International Journal of Computer Applications |
Foundation of Computer Science (FCS), NY, USA |
Volume 178 - Number 52 |
Year of Publication: 2019 |
Authors: Urmishree Bedamatta, Bhabani Shankar Prasad Mishra, Santwana Sagnika, Anshuman Pattanaik |
10.5120/ijca2019919430 |
Urmishree Bedamatta, Bhabani Shankar Prasad Mishra, Santwana Sagnika, Anshuman Pattanaik . Engaging with an Indian Epic: A Digital Approach. International Journal of Computer Applications. 178, 52 ( Sep 2019), 37-40. DOI=10.5120/ijca2019919430
India’s heritage texts have had a long history of being mined for knowledge of language and culture by Christian missionaries to India, colonial officers of the East Indian Company and the British Raj, German, European and American Indologists and later by native scholars driven by nationalist sentiments. It was during their investigative exercises that a vast body of India’s heritage texts was recovered and made the subject of rigorous study. A large number of editions in English translation as well as in modern Indian vernacular languages started appearing on the scene. The focus then was primarily on patthoddhar [retrieval of the ‘ur’-text] or making shuddhasanskarana [correct edition]. The exercise was purely manual and time-consuming and concentrated on a limited number of texts. But there still lies a vast treasure of ancient knowledge in India’s palm leaf manuscripts, waiting to be discovered, deciphered and interpreted for contemporary readers and scholars. It is impossible to ignore the ubiquitousness of Information Technology based tools and the scope that they offer for large-scale data mining.
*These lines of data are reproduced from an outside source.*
{"formula": "Sr2CaCl6", "sg": "C2/m", "xc": "PBEsol+D3(BJ)", "direction-averaged hole mass mh (harmonic mean) [m0]": 2.424}
{"formula": "YbYO4", "sg": "Cm", "xc": "r2SCAN meta-GGA", "remark": "doubtful", "direction-averaged hole mass mh (harmonic mean) [m0]": 2.030}
{"formula": "ordered In0.5Ga0.5S", "sg": "P3m1", "xc": "r2SCAN meta-GGA", "direction-averaged hole mass mh (harmonic mean) [m0]": 0.459}
{"formula": "C5N4", "sg": "R3c", "case": "+2.25% shear strain between [1-100] and [11-20]", "xc": "mBJ", "remark": "doubtful", "direction-averaged hole mass mh (harmonic mean) [m0]": 3.229}
{"formula": "AuGaSe2", "sg": "P42/m", "xc": "DFT (PBEsol)", "direction-averaged hole mass mh (harmonic mean) [m0]": 0.617, "median optical excitation energy [eV]": 5.056}
{"formula": "CFN", "sg": "Imm2", "xc": "rVV10", "remark": "doubtful", "direction-averaged hole mass mh (harmonic mean) [m0]": 3.581}
{"formula": "AuInS2", "sg": "P42/m", "case": "+0.5% biaxial strain in the (001) plane", "xc": "DFT (PBEsol)", "remark": "doubtful: it relaxed to a cell whose proportions differ from the given one's by over 8%", "direction-averaged hole mass mh (harmonic mean) [m0]": 0.965, "strain energy per atom [meV/atom]": -0.001, "half-trace of the in-plane stress tensor (compression negative) [GPa]": 0.053}
{"formula": "K2CeCu2S4", "sg": "C2/m", "xc": "DFT (PBEsol)", "remark": "doubtful: the gap is so narrow that the bands may be inverted", "direction-averaged hole mass mh (harmonic mean) [m0]": 1.128}
{"formula": "InP (indium monophosphide)", "case": "+2.25% shear strain between [001] and [110]", "xc": "optB86b-vdW", "direction-averaged hole mass mh (harmonic mean) [m0]": 0.096, "strain energy per atom [meV/atom]": 1.685, "σ_shear [GPa]": 0.925, "measured": "unstrained InP (F-43m): hole mass 0.56 m_e (300 K)"}
{"formula": "M'-lutetium orthotantalate", "sg": "P2/c", "case": "+2% biaxial strain in the (100) plane, other dimensions held", "xc": "r2SCAN meta-GGA", "direction-averaged hole mass mh (harmonic mean) [m0]": 1.422, "strain energy per atom [meV/atom]": 7.920, "half-trace of the in-plane stress tensor (compression negative) [GPa]": 5.169}
{"formula": "BaSrSeTe", "sg": "R3m", "xc": "TASK", "direction-averaged hole mass mh (harmonic mean) [m0]": 0.554}
{"formula": "SnH3Br", "sg": "Cmc21", "xc": "PBEsol+D3(BJ)", "direction-averaged hole mass mh (harmonic mean) [m0]": 0.890}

Of late, a large body of historical texts is being made available digitally by repositories and institutions worldwide. The time is ripe for digitally inspired editions, beginning with studies in corpus linguistics. This paper throws light on the challenges to be addressed for the preparation of a digital historical corpus edition of Sarala Mahabharata, a local version of the famous Sanskrit Mahabharata by Vyasa, from Odisha in the eastern part of India.